PROBLEM REQUIREMENTS:
Use the email on the proposed Debian General Resolution to answer these:
(a) Which section of the Debian Constitution does the call for sponsors cite?
(b) From which section of the Social Contract would mentions of non-free be stricken?
(c) According to the reply, for which area would the ambiguity remain under the proposal?

TEXT BLOCK:
On Tue, Jun 06, 2000 at 10:17:18PM -0500, John Goerzen wrote:
> This is a formal call for sponsers for the below proposed Debian
> General Resolution in accordance with section 4.2 of the Debian
> Constitution.

I more or less agree, but I would like your feedback on some points before
I offer a second.

> Debian General Resolution
> 
> Resolved:
> 
> A. That the Debian Social Contract with the Free Software Community be
> amended as follows:
> 
>   1. That mentions of non-free be stricken from Section 5, and text be
>   inserted, the remainder to read: "We acknowledge that some of our
>   users require the use of programs that don't conform to the Debian
>   Free Software Guidelines.  Our contrib area may help with this
>   software."

I'm not sure we need to say anything about this at all.  Furthermore, I
think there is some possible ambiguity caused by taking two of your
statements together:

"Our contrib area may help with this software."

and

"we will neither make the system depend upon nor distribute an item of
non-free software."

It's clear that many people, especially outside Debian, do not fully grasp
the fact that contrib and non-free do not enjoy "official" status as Debian
packages.  Your proposal would eliminate the ambiguity for non-free but it
would remain for contrib.

SUPPLIED RECORDS:
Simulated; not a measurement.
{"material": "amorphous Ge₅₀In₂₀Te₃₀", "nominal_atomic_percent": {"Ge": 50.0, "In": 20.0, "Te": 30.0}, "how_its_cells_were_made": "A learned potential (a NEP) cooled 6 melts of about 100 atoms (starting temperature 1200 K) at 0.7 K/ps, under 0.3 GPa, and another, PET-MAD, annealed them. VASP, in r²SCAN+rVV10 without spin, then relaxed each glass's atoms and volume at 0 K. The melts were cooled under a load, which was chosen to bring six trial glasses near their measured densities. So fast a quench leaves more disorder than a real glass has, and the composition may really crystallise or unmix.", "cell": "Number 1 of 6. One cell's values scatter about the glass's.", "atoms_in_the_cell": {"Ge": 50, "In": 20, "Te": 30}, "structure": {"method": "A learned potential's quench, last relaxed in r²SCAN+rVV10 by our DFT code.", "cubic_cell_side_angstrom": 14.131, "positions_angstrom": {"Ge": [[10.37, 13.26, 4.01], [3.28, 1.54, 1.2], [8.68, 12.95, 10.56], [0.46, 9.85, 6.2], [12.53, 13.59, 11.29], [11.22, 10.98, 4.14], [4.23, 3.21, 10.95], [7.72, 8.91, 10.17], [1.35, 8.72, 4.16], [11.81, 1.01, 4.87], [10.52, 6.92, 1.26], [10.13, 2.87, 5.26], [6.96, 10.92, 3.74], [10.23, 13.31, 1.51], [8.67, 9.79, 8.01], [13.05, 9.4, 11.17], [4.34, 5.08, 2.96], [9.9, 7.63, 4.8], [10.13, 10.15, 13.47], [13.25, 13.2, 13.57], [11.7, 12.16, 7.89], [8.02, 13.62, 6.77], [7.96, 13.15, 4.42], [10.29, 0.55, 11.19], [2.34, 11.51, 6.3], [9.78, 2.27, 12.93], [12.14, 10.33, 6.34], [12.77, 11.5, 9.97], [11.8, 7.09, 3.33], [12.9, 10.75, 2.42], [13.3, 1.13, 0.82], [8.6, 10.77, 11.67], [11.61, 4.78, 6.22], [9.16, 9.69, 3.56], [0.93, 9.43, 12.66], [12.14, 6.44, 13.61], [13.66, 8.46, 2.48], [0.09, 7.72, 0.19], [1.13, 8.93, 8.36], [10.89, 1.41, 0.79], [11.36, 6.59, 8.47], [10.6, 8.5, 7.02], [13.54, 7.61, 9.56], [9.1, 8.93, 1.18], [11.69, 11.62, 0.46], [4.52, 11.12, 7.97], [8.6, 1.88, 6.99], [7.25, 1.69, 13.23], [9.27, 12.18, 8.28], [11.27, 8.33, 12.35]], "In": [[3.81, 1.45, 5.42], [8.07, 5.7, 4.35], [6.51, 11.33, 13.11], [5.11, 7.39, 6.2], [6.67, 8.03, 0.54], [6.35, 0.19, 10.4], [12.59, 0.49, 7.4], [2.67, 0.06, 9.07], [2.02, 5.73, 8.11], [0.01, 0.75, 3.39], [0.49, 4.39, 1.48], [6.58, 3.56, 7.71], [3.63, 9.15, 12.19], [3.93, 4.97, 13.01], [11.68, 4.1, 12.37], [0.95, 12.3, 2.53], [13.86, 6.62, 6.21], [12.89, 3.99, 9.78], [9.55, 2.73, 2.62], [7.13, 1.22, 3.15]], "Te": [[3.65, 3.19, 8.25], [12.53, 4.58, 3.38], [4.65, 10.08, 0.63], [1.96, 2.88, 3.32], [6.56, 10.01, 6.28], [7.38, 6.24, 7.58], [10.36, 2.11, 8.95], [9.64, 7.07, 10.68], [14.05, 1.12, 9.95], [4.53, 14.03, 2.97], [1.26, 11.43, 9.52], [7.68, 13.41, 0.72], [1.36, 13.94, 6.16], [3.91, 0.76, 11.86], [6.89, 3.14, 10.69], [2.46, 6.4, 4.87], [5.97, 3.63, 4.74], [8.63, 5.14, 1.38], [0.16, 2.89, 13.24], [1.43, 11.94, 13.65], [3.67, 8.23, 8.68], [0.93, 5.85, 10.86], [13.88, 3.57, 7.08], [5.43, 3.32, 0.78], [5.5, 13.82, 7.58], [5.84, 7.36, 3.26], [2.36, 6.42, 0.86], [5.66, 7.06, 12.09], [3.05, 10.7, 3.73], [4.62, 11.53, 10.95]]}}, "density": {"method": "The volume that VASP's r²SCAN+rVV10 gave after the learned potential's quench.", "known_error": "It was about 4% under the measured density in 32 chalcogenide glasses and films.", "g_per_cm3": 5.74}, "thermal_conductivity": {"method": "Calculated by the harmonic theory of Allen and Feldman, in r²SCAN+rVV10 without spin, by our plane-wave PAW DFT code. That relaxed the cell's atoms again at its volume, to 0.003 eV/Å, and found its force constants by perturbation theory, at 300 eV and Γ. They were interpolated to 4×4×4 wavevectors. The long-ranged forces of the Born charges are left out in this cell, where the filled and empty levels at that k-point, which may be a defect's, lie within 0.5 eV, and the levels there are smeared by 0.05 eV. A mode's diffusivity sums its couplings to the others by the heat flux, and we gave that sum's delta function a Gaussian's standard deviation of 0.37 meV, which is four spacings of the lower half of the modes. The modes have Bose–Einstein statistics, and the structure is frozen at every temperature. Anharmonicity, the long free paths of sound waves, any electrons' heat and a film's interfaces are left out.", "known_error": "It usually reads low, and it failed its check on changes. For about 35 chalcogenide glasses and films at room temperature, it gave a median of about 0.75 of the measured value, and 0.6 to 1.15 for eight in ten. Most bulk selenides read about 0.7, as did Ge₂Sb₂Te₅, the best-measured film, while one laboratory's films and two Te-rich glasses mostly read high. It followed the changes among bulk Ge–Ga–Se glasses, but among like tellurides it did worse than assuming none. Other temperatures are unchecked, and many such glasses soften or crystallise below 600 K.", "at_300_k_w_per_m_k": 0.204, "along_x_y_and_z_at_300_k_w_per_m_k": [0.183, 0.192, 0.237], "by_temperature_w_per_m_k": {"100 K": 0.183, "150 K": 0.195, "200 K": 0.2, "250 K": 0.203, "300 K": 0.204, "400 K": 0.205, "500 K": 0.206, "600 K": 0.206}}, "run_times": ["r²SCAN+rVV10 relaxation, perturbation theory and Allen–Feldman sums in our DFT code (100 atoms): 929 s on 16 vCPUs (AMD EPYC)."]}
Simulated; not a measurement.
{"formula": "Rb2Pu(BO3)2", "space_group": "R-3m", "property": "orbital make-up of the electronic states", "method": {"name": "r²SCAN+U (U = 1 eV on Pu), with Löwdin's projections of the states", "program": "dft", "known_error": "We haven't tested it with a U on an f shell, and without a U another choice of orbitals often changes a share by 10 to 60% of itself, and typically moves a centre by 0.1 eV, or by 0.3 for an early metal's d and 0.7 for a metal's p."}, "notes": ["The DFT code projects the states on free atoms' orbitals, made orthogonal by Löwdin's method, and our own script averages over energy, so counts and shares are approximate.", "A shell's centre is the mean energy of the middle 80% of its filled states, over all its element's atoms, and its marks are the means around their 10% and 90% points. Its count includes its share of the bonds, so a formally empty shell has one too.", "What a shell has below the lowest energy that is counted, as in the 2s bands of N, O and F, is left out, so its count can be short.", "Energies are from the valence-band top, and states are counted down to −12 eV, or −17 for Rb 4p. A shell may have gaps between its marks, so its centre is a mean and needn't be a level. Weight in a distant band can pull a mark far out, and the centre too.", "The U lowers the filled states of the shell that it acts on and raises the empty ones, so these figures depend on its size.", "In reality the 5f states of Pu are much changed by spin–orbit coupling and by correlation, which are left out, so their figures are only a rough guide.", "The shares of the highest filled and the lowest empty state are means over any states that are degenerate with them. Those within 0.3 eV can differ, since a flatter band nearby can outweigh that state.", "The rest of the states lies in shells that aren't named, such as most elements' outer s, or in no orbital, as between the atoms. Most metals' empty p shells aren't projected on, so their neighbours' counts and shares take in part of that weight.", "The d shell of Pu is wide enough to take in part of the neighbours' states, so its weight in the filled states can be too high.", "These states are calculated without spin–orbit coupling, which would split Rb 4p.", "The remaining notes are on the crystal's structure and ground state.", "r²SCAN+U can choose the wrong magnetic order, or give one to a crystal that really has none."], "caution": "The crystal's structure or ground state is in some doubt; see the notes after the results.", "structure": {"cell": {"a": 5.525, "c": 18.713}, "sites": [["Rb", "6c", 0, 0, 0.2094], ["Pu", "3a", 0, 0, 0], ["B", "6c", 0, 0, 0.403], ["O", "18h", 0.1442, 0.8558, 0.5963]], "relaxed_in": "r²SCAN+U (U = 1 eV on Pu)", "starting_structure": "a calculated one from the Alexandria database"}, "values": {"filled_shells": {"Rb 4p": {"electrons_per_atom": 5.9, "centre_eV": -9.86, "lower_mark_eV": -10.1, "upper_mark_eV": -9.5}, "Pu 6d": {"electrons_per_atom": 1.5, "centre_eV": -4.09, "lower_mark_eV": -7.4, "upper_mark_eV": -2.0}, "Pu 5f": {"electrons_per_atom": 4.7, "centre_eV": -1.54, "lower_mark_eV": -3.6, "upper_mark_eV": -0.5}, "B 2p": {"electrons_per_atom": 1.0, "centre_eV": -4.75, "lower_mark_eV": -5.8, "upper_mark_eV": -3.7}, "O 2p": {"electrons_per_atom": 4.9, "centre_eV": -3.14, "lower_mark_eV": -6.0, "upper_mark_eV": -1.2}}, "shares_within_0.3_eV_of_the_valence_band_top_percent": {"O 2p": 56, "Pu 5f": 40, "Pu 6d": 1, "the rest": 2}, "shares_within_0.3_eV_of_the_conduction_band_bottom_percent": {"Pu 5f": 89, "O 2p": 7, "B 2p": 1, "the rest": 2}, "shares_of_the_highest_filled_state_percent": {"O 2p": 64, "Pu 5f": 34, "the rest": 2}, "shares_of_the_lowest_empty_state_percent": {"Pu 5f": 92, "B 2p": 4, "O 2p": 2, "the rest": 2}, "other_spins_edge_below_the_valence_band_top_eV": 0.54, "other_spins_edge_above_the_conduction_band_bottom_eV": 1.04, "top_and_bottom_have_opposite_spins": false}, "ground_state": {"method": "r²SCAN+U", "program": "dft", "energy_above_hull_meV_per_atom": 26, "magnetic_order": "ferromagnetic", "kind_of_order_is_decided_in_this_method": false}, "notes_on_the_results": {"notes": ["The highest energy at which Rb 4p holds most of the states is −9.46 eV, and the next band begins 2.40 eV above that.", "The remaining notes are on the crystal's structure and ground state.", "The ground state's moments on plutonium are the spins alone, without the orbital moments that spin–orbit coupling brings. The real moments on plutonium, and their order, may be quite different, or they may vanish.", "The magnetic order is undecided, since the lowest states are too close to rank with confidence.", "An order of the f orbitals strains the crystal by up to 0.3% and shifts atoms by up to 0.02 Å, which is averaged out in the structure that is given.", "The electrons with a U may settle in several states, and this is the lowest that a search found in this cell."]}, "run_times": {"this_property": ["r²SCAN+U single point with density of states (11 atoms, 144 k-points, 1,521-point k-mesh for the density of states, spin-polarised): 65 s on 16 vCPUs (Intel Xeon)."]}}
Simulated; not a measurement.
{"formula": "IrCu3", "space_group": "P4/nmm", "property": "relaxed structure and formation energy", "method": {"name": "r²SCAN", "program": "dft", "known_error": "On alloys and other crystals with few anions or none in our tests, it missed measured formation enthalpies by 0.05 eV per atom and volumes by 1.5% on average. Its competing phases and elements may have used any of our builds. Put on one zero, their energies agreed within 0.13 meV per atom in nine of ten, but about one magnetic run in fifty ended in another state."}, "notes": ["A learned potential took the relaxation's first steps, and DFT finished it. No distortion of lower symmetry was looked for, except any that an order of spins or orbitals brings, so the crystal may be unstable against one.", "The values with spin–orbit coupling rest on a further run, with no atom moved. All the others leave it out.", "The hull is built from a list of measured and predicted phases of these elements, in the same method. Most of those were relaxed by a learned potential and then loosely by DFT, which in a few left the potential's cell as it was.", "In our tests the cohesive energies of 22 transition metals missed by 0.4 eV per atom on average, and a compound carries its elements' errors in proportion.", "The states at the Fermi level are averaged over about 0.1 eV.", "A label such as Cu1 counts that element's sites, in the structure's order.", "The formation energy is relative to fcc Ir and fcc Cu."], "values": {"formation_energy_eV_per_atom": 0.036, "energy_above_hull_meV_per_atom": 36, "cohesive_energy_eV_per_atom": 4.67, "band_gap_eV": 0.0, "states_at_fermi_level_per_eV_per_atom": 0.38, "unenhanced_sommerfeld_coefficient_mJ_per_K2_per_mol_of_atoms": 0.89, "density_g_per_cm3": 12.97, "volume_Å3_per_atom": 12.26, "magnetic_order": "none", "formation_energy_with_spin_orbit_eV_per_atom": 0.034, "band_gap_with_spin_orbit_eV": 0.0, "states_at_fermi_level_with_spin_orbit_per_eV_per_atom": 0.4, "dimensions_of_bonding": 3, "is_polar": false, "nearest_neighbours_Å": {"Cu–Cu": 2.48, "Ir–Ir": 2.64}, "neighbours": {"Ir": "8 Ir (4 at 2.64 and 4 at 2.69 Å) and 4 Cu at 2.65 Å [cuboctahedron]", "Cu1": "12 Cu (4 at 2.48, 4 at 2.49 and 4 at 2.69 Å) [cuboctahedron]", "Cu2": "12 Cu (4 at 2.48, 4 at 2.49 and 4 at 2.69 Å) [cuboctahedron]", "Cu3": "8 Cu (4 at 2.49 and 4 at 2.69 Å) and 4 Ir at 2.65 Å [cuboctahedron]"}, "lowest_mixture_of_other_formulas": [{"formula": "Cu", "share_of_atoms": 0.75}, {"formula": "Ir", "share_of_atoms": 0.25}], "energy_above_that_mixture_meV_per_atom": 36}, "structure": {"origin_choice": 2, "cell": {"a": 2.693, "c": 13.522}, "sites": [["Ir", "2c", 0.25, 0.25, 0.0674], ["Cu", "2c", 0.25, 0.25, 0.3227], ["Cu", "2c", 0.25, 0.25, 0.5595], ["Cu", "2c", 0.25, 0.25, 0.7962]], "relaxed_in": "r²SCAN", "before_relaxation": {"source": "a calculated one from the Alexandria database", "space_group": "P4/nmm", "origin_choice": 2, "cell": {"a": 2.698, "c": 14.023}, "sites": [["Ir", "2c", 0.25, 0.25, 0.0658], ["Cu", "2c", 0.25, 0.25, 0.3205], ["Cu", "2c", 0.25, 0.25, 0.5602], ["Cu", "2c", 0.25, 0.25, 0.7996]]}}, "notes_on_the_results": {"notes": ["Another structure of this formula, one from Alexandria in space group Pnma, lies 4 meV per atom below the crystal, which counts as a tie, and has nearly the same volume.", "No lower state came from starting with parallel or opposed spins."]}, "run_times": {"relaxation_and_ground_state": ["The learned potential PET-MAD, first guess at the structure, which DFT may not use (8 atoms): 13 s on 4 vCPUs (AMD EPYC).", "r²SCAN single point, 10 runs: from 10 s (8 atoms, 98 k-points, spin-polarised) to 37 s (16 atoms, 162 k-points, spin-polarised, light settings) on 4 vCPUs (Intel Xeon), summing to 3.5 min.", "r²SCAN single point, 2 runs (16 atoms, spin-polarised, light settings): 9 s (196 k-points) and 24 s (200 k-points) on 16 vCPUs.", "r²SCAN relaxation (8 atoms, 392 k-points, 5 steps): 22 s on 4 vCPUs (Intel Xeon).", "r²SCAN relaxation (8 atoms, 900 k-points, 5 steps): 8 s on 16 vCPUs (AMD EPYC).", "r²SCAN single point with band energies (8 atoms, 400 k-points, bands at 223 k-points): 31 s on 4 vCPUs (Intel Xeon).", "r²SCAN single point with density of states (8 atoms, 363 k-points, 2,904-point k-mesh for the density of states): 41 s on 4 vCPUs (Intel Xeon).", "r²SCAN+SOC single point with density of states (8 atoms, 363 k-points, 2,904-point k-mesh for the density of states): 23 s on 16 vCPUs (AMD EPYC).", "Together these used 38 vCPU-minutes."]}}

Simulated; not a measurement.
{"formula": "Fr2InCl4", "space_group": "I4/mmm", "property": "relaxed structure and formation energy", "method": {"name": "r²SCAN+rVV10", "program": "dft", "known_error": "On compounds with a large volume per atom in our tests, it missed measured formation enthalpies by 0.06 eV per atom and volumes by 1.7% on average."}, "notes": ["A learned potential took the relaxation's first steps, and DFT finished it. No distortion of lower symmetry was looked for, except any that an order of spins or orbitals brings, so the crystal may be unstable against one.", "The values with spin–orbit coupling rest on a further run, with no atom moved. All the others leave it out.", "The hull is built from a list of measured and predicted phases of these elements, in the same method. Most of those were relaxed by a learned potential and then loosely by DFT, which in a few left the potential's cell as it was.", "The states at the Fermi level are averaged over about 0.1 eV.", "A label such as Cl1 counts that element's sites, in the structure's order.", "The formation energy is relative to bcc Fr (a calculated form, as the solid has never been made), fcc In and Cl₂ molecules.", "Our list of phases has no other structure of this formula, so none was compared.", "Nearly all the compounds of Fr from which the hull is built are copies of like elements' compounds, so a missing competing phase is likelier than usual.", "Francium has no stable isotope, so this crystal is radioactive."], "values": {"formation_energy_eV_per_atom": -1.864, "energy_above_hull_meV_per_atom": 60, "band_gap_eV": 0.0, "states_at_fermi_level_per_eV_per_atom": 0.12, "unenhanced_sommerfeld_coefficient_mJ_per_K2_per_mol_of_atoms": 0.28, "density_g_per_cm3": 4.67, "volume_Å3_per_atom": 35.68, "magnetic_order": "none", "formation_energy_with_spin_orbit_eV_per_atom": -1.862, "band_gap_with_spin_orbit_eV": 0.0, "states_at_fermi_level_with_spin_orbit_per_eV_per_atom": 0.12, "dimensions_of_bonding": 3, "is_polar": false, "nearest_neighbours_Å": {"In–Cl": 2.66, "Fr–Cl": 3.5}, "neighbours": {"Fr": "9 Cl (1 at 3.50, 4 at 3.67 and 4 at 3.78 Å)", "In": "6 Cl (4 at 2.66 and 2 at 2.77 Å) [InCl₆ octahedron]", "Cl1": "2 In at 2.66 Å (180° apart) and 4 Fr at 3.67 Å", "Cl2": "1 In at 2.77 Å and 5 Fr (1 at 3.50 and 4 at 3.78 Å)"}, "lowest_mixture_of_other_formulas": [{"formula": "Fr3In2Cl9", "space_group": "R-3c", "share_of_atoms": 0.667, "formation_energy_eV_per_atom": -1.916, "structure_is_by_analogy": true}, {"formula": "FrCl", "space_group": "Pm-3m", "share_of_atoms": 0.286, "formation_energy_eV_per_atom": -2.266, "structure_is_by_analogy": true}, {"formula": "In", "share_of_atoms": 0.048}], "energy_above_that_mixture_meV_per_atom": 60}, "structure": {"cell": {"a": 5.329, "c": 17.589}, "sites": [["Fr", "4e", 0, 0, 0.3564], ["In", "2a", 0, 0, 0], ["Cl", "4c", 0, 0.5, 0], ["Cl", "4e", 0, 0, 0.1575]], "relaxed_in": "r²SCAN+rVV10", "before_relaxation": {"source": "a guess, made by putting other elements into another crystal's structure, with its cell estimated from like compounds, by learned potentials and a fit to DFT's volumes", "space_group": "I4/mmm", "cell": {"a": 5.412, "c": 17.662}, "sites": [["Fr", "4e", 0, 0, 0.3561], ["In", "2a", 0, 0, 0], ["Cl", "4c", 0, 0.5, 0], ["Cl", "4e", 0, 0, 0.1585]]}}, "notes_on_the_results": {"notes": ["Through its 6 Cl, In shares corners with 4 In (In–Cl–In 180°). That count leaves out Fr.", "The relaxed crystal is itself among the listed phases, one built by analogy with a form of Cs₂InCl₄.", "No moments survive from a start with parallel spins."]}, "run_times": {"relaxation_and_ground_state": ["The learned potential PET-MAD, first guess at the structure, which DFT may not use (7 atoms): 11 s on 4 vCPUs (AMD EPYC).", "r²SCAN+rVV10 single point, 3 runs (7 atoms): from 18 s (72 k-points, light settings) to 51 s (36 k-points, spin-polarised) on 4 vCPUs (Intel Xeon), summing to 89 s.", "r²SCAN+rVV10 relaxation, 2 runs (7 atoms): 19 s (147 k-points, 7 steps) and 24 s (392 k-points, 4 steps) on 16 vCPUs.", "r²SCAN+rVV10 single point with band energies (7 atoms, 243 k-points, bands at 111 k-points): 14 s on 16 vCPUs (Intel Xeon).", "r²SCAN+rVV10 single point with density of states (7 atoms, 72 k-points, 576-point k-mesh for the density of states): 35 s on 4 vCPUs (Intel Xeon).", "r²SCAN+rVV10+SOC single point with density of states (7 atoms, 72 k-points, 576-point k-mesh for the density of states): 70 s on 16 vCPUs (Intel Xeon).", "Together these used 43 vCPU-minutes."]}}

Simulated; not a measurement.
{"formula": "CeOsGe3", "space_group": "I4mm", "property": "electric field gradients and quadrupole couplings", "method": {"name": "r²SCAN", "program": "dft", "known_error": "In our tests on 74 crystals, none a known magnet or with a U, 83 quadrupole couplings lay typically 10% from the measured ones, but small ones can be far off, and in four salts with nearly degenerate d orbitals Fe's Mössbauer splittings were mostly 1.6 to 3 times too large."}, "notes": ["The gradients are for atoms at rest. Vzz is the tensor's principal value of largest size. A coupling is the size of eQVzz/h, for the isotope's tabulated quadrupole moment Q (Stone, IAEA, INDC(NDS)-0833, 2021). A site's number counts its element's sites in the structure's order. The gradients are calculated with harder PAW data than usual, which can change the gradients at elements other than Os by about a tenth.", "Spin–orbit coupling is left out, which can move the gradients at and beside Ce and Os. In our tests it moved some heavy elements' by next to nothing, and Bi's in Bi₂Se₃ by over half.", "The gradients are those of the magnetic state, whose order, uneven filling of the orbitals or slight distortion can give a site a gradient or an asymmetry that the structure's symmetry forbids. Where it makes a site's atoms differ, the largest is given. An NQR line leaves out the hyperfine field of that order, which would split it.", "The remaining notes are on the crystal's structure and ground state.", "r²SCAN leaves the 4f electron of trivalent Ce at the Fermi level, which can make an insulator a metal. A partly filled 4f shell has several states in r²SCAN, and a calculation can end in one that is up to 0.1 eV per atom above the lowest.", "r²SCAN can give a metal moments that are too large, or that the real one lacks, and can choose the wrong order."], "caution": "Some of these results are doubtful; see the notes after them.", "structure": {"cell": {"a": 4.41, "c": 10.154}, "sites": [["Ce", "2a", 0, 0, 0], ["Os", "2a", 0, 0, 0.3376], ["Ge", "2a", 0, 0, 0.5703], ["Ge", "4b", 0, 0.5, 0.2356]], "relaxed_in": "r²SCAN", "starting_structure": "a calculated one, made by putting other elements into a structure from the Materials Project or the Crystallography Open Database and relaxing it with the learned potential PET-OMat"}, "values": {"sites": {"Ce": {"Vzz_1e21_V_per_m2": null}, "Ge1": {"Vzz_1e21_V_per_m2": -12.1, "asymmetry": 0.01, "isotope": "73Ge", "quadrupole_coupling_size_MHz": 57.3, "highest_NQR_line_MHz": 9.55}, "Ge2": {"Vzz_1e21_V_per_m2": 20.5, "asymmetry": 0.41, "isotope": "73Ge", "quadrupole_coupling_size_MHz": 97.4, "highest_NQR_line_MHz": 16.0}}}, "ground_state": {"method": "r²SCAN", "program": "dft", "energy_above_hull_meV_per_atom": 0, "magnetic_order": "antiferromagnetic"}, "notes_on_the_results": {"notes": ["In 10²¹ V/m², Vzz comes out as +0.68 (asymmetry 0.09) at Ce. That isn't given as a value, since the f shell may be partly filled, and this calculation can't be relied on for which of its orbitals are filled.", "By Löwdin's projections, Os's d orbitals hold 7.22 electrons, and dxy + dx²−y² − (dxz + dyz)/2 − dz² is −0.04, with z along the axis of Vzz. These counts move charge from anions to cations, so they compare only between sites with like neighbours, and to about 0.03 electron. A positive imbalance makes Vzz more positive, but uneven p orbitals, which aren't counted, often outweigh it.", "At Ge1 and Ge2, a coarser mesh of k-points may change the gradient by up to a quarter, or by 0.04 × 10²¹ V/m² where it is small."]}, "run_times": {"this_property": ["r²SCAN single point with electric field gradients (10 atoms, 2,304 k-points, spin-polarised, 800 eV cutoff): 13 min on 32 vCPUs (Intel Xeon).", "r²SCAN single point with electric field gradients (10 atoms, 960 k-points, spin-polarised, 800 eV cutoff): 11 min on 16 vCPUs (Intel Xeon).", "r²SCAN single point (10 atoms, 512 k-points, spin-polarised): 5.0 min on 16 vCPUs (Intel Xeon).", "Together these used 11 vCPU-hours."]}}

EXPECTED OUTPUT:
(a) Section 4.2
(b) Section 5
(c) contrib